I am an atheist, but yet I am Christian as well. If it weren’t for my inability to buy the central theological thesis of Christianity (the existence of a god), my butt would be in a pew on most Sundays.

To wit:

In the 12th century, a jurist known as Gratian made a collection of canon law known as the Decretum Gratiani.. Holland writes,

[St.] Paul’s authority … was definitive. ‘The entire law is summed up in a single command. Love your neighbor as yourself'. Here, for Gratian, was the foundation-stone of justice. So important to him was the command that he opened the Decretum by citing it. Echoing the Stoics much as Paul had done, he opted to define it as a natural law – and the key to fashioning a properly Christian legal system. All souls were equal in the eyes of God.

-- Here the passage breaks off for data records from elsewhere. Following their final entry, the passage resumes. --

DFT results

## AgCuIn (Cm, No. 8), +3% (001) biaxial strain
PBE+D3 results
calculated band gap: 0.00 eV

## CSi<sub>2</sub> (C2/m, No. 12)
r2SCAN results
calculated band gap: 0.00 eV

## CuILi<sub>2</sub>S<sub>3</sub>Te (Cm, No. 8), +2% (010) biaxial strain
PBEsol0 results
remark: doubtful: the step to a band edge, which was taken from another method's bands, may not hold here
calculated band gap: 2.62 eV

## AlIn2GaS6 (R3, no. 146)
PBEsol results
calculated band gap: 0.91 eV

## beta-quartz silica, P = 4 GPa
HSEsol results
calculated band gap: 7.46 eV
observed: SiO2 (amorphous, fused silica) at ambient pressure: band gap = 9.0 eV (298 K)

## Ba<sub>3</sub>HfO<sub>9</sub>Ti<sub>2</sub> (Cmmm, No. 65)
r2SCAN results
calculated band gap: 2.51 eV

## AlN<sub>3</sub>ScY (Imm2, No. 44), P = 12 GPa
LDA (VWN) results
calculated band gap: 0.33 eV

## GdKSeTe (R3m, No. 160), +2.25% (0001) biaxial strain
PBE results
calculated band gap: 0.85 eV

## PtS<sub>2</sub>Se<sub>2</sub>V (C2/m, No. 12)
optB88-vdW results
calculated band gap: 0.00 eV

## rock-salt RbCl (Fm-3m), at 1 GPa
PBEsol results
calculated band gap: 4.96 eV
observed: RbCl (rocksalt, Fm-3m) at ambient pressure: band gap = 8.2 eV (80 K, direct, Γ15(3/2)-Γ1 interband threshold, optical absorption)

## GaInN<sub>2</sub> (P-4m2, No. 115), +3.6% shear deformation between [110] and [001]
HSE06@PBE results
calculated band gap: 1.31 eV
observed: In0.5Ga0.5N (alloy, wurtzite, P63mc): band gap = 1.75 eV (film, 295 K, optical absorption)

## YAH (yttrium orthoaluminate)
HSE06@PBE results
calculated band gap: 5.40 eV

## AsLi<sub>2</sub>NbO<sub>6</sub> (R3, No. 146), uniaxially strained by +3% along [0001]
GLLB-SC results
calculated band gap: 5.34 eV

## h-scandium nitride
HSEsol results
calculated band gap: 1.40 eV
observed: ScN (Fm-3m): band gap = 0.9 eV

## AlCo<sub>2</sub>Ta (P4/mmm, No. 123)
AM05 results
calculated band gap: 0.00 eV

## zinc diselenite (ZnSe<sub>2</sub>O<sub>5</sub>) (Pbcn, No. 60)
PBEsol results
calculated band gap: 3.06 eV

## Mg<sub>2</sub>S<sub>3</sub>SeZn<sub>2</sub> (Amm2, No. 38)
HSE06@PBE results
calculated band gap: 3.10 eV

## KO<sub>3</sub>RbSn<sub>2</sub> (R-3m, No. 166), +0.5% (0001) biaxial strain
HSE06@PBE results
calculated band gap: 1.65 eV

## NiPtRu<sub>2</sub> (P3m1, No. 156)
WC results
calculated band gap: 0.00 eV

## Co<sub>6</sub>Ge<sub>6</sub>Nb (P6/mmm, No. 191), in the unit cell of NbRh<sub>6</sub>Ge<sub>6</sub>
LDA results
calculated band gap: 0.00 eV

## InO<sub>8</sub>Si<sub>2</sub>V (I-4m2, No. 119)
PBEsol0 results
calculated band gap: 3.11 eV

## potassium iodide (KI) (Fm-3m, No. 225), P = 1.5 GPa
PBEsol results
calculated band gap: 4.10 eV
observed: KI (rocksalt, Fm-3m) at ambient pressure: band gap = 6.0 eV

## GeO<sub>8</sub>Zr<sub>3</sub> (Amm2, No. 38)
HSE06 results
calculated band gap: 4.08 eV

## LiMnSnO4 (Pmc21), spins ferromagnetic
revTPSS results
calculated band gap: 0.41 eV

Simulation summary

orthorhombic Cl3RbSr (Pnma), (001)-oriented surface, 7.6 Å thick layer / HSE06 / calculated band gap: 5.8 eV
orthorhombic scandium digermanide (Cmcm) / r2SCAN / volume: 18 Å³/atom
trigonal CaMg6Y2 (P-31m), neutral native magnesium interstitial, supercell of 54 atoms / HSE06 / density of states within about 0.4 eV of the Fermi level: 0.666 states/eV per atom
orthorhombic CuLaO3 (Ama2) / r2SCAN / mean electron effective mass: 2.49 m_e
tetragonal AlCu2InS4 (I-42m) / PBEsol / elastic constant C13: 69.94 GPa / elastic constant C33: 106.8 GPa / elastic constant C44: 40.47 GPa / Poisson's ratio (Hill average): 0.340 / longitudinal speed of sound in a polycrystal: 5.403 km/s / transverse speed of sound in a polycrystal: 2.663 km/s
MgAgSn (I4/mmm), (110) surface, 9.0 Å film / N12 / density of states within about 0.2 eV of the Fermi level: 0.297 states/eV per atom
orthorhombic Co4NiRu (Amm2), (110)-oriented surface, 4.3 Å thick layer / r2SCAN / mean distance to the nearest neighbour: 2.346 Å / distance between the film's outermost nuclei: 3.204 Å / shortest distance between two atoms: 2.291 Å
tetragonal HgS3Sn2 (I4/mmm) / vdW-DF-C09 / density of states within about 0.4 eV of the Fermi level: 0.264 states/eV per atom
Heusler AlNbRu2 / PBEsol / density of states within about 0.4 eV of the Fermi level: 0.126 states/eV per atom
trigonal Mn3Ta (P3m1), neutral missing tantalum atom (next to 12 Mn and 4 Ta), in the tantalum-rich limit, using a cell of 36 atoms / SOGGA (remark: not the ground state; doubtful: it includes the strain energy of another functional's geometry) / formation energy: 4.9 eV
Ti2Co2Cu (P4/mbm), (100) surface, 13.3 Å film / LDA / calculated band gap: 0.0 eV
rhombohedral Nb3Ta4 (R-3m), (0001)-oriented surface, 13.2 Å thick layer / PET-OMAD-S (machine-learned potential) / surface energy: 2.6 J/m2
tetragonal Ca2Cu4Mg (I4/mcm), (101)-oriented surface, 12.0 Å thick layer / PBEsol / work function: 3.4 eV
Cr (Im-3m), Lu substituting for Cr, 1 in 32 / HSE06 / density of states within about 0.4 eV of the Fermi level: 0.419 states/eV per atom
LaCo4B4 (P42/n) / HSE06 / density of states within about 0.4 eV of the Fermi level: 0.276 states/eV per atom
ferroelectric RDP (rubidium dihydrogen phosphate), neutral missing rubidium atom, supercell of 32 atoms / r2SCAN / net spin moment of the cell: 1 μB / largest spin moment on one atom: 0.208 μB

If that sounds familiar, it should.

St. Paul was one of the first to carry this Christian message throughout the towns and villages of the Graeco-Roman world: Galatia, Ephesus, Corinth, Phyrgia, Thessalonica, Phillipi – even into Rome itself. And the message he carried, that all souls are equal in the eyes of God, helped propel the words of a penniless Jewish preacher, who had died the most ignominious of deaths, in an age when only Emperors became new gods, into a movement that would shortly take Rome by storm. And not only Rome.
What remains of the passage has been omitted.